- The Ford Focus continues to be the world's best-selling vehicle nameplate, Ford said on Tuesday.
- Citing Polk's latest global vehicle registration data, Ford said Focus registrations rose 18 percent in the first quarter to 288,724.
- Strong demand for Focus in key markets such as China and Brazil fueled the growth.
DEARBORN, Michigan — The Ford Focus continues to be the world's best-selling vehicle nameplate, Ford said on Tuesday.
Citing Polk's latest global vehicle registration data, Ford said its analysis shows that Focus registrations rose 18 percent in the first quarter to 288,724 compared to the same period a year ago.

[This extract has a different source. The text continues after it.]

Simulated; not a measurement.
{"series": "Si in place of As at the dislocations of GaAs", "what_changes": "the dislocation", "about": "These values are gathered from the members' own records, and the series may have further members that aren't given here. A pair of members is compared in the methods that have both. The methods disagree on it if two put it in opposite orders, each by more than any stated margin, and it's otherwise too close to tell if one is within that margin. Signs are counted likewise. A percentage is null where the mean size is within the margin. Agreement between methods doesn't show that they're right.", "quantities": [{"quantity": "the binding energy at the best place found, with the Fermi level at mid-gap unless a note says otherwise, in eV (positive for attraction)", "methods_and_checks": ["Plane-wave PAW DFT, on periodic arrays of dislocations 1 to 4 nm apart. r²SCAN relaxed the structures, and the other methods are single points. This kind of calculation missed its small check against measurements. In Si, r²SCAN binds neutral O 44% and neutral B 90% more strongly than measured, and neutral Au 53% more weakly, though measurements average over sites. A weaker check of sites, mostly against images of nitride alloys, passed with 9 of 10: in eight cases in GaN, AlN and diamond (four from one experiment) r²SCAN puts the solute on the observed side of the core, as its size alone would, and in GaN it picks the dislocation that gathers more Al, but not the one that gathers more Mg. Binding energies in other hosts, and the charge levels, are unchecked."], "members": [{"member": "30° Shockley partial (As core)", "note": "Its charge is −1 at the core and −1 in the perfect crystal. Its record lists doubts.", "r²SCAN": 0.61, "HSE06": 0.64, "dielectric-dependent r²SCAN hybrid": 0.65}, {"member": "30° Shockley partial (Ga core)", "note": "Its charge is +1 at the core and −1 in the perfect crystal. Its record lists doubts.", "r²SCAN": -0.06, "HSE06": 0.03, "dielectric-dependent r²SCAN hybrid": -0.03}, {"member": "90° Shockley partial (As core; double period)", "note": "Its charge is −1 at the core and −1 in the perfect crystal. Its record lists doubts.", "r²SCAN": 0.89, "HSE06": 0.94, "dielectric-dependent r²SCAN hybrid": 0.94}, {"member": "90° Shockley partial (Ga core; double period)", "note": "Its charge is +1 at the core and −1 in the perfect crystal. Its record lists doubts.", "r²SCAN": 0.04, "HSE06": 0.13, "dielectric-dependent r²SCAN hybrid": 0.05}, {"member": "Frank partial of vacancy type (As core)", "note": "Its charge is −1 at the core and −1 in the perfect crystal. Its record lists doubts.", "r²SCAN": 0.55, "HSE06": 0.58, "dielectric-dependent r²SCAN hybrid": 0.58}], "agreement": {"margin": 0.03, "all methods": {"on_each_member's_sign": {"agree": 4, "disagree": 0, "too_close_to_tell": 1}, "on_each_pair's_order": {"agree": 10, "disagree": 0}}, "HSE06 against r²SCAN": {"on_each_member's_sign": {"agree": 4, "disagree": 0, "too_close_to_tell": 1}, "on_each_pair's_order": {"agree": 10, "disagree": 0}, "mean_difference": 0.058, "mean_absolute_difference_as_percent_of_the_mean_size": 13.5, "mean_absolute_difference_in_changes_between_members_as_percent_of_their_mean_size": 7.3}, "dielectric-dependent r²SCAN hybrid against r²SCAN": {"on_each_member's_sign": {"agree": 4, "disagree": 0, "too_close_to_tell": 1}, "on_each_pair's_order": {"agree": 10, "disagree": 0}, "mean_difference": 0.032, "mean_absolute_difference_as_percent_of_the_mean_size": 7.4, "mean_absolute_difference_in_changes_between_members_as_percent_of_their_mean_size": 3.6}}}]}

Strong demand for Focus in key markets such as China and Brazil fueled the growth. Focus registrations in China reached 104,065 vehicles, up 153 percent compared to the first quarter of 2012. In Brazil, demand rose 18 percent, with 7,227 vehicles registered during the period.

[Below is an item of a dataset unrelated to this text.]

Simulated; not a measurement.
{"formula": "La2MgAlN", "space_group": "P4/mmm", "property": "Bader charges", "method": {"name": "r²SCAN, with Bader's analysis of the density", "program": "our DFT code", "known_error": "In our tests on over 100 crystals, our DFT code's and VASP's mean charges of an element differed by 0.01 e in the median, and by about 0.3 e at most, in perchlorates, where our DFT code's match a calculation with all the electrons."}, "notes": ["A Bader charge is not an oxidation state: in a salt it's usually smaller, and in an alloy it also counts how the atoms share the space.", "Our own script averages the atoms' charges, and gives any maximum of the density on a bond between two like atoms of a non-metal or metalloid to those atoms.", "Electrons between the atoms, as in an electride, count as an atom's unless the density has a maximum there."], "structure": {"cell": {"a": 5.149, "c": 4.388}, "sites": [["La", "2e", 0, 0.5, 0.5], ["Mg", "1a", 0, 0, 0], ["Al", "1c", 0.5, 0.5, 0], ["N", "1b", 0, 0, 0.5]], "relaxed_in": "r²SCAN", "starting_structure": "a calculated one from the Alexandria database"}, "values": {"mean_charges_e": {"La": 1.34, "Mg": 1.44, "Al": -2.03, "N": -2.09}, "mean_basin_volumes_Å3": {"La": 24.2, "Mg": 8.4, "Al": 41.6, "N": 18.0}}, "ground_state": {"method": "r²SCAN", "program": "our DFT code", "energy_above_hull_meV_per_atom": 92, "magnetic_order": "none"}, "run_times": {"this_property": ["Our DFT code, r²SCAN single point with Bader charges (5 atoms, 768 k-points): 24 s on 4 vCPUs (Intel Xeon)."]}}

Ford said it has ramped up capacity worldwide to meet growing customer demand for the Focus, including such models as the high-performance Focus ST. The Focus is now produced in nine plants worldwide, giving Ford the capacity to build more than two Focus vehicles every minute.
Last year, Toyota disagreed with Ford when the Dearborn automaker said the Focus blew past the Corolla in terms of global registrations. Toyota includes Corolla derivatives, such as the Matrix, in its vehicle count. When asked by Edmunds to comment, Toyota responded today with the following statement:"At Toyota, we tend to look at the big picture, not at sales results for any one model in any one quarter. Our goal is to make sure we deliver a great ownership experience to each and every one of our customers throughout the world. With a newly styled Corolla coming later this year, we are confident that the world's best-selling vehicle will continue to set the global standard for value, reliability and customer satisfaction."
The 2014 Toyota Corolla features a more daring design, which may ramp up this competition even more.
Edmunds says: The tussle between Toyota and Ford over the compact sales crown should become even more heated once the redesigned Corolla hits showrooms in the fall.